___ Source document
[comp.sys.ibm.pc] Hyphenation code wanted

ray@ole.UUCP (Ray Berry) (09/16/89)

    I am looking for c src code for rule-driven hyphenation of english
words.  Does anyone have something they could e-mail?  Donations, pointers-
all are encouraged/appreciated.  Thank you.
-- 
Ray Berry  kb7ht  uucp: ...ole!ray CIS: 73407,3152 /* "inquire within" */
Seattle Silicon Corp. 3075 112th Ave NE. Bellevue WA 98004 (206) 828-4422

matthew@sunpix.UUCP ( Sun Visualization Products) (09/27/89)

In article <1333@ole.UUCP> ray@ole.UUCP (Ray Berry) writes:
|
|    I am looking for c src code for rule-driven hyphenation of english
|words.  Does anyone have something they could e-mail?  Donations, pointers-
|all are encouraged/appreciated.  Thank you.
______
What you will do:
Check these statements against the thread about hyphenation code. For each one, reply yes or no depending on whether it agrees with the thread, and quote the words that decide it.
1. The code being sought is in Pascal.
2. The hyphenation is meant for English words.
3. The first message is dated 09/16/89.
___ Stored data
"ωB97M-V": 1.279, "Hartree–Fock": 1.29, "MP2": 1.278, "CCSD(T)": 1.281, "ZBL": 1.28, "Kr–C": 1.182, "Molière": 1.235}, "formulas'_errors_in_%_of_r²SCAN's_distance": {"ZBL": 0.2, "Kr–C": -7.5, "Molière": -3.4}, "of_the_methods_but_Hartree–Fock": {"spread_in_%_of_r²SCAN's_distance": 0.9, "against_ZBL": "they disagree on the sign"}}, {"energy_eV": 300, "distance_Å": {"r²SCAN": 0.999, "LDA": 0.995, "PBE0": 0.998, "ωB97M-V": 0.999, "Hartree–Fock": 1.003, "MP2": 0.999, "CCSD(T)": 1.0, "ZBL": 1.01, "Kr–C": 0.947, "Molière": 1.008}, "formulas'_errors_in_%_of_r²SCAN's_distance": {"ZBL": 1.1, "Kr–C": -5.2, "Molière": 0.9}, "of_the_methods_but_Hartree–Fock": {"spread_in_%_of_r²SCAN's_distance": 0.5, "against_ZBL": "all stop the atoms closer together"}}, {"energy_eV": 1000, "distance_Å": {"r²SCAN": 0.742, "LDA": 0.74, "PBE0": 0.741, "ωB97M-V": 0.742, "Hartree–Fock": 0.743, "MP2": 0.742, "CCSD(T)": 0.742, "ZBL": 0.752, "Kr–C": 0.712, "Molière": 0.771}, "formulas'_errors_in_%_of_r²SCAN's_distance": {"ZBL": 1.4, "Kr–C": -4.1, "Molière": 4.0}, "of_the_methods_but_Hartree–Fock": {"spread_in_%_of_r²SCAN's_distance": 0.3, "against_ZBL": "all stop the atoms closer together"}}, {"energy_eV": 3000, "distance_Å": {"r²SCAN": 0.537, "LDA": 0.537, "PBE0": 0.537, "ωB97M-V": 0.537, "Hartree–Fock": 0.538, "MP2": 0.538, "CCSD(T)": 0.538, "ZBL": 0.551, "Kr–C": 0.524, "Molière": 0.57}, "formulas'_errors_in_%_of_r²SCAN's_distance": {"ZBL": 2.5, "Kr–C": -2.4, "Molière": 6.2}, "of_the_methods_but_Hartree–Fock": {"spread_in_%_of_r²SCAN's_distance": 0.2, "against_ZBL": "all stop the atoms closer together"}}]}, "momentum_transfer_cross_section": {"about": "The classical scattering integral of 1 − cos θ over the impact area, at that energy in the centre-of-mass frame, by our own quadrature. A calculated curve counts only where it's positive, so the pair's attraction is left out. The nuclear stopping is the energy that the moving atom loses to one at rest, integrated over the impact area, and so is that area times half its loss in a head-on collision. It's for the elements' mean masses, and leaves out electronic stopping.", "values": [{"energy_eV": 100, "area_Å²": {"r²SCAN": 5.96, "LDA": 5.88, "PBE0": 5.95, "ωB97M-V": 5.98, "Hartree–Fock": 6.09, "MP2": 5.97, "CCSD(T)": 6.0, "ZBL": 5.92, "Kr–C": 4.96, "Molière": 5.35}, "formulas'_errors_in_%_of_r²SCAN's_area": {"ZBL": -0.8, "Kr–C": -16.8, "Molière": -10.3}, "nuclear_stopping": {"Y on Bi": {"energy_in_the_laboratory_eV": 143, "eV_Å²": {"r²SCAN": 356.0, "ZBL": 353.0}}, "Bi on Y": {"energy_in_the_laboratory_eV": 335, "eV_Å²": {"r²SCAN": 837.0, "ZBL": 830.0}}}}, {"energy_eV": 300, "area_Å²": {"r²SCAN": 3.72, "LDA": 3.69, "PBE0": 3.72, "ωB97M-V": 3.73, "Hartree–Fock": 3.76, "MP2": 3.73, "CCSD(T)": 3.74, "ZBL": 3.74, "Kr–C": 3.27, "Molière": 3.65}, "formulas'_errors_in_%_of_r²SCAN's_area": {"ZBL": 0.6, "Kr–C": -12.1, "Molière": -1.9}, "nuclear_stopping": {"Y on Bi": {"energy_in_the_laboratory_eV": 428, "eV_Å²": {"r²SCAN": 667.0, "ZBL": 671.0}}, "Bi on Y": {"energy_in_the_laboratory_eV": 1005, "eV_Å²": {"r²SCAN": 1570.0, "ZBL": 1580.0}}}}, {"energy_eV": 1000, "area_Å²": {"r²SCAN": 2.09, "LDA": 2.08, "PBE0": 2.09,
______
Task solution:
1. No: "I am looking for c src code"
2. Yes: "rule-driven hyphenation of english words"
3. Yes: "ray@ole.UUCP (Ray Berry) (09/16/89)"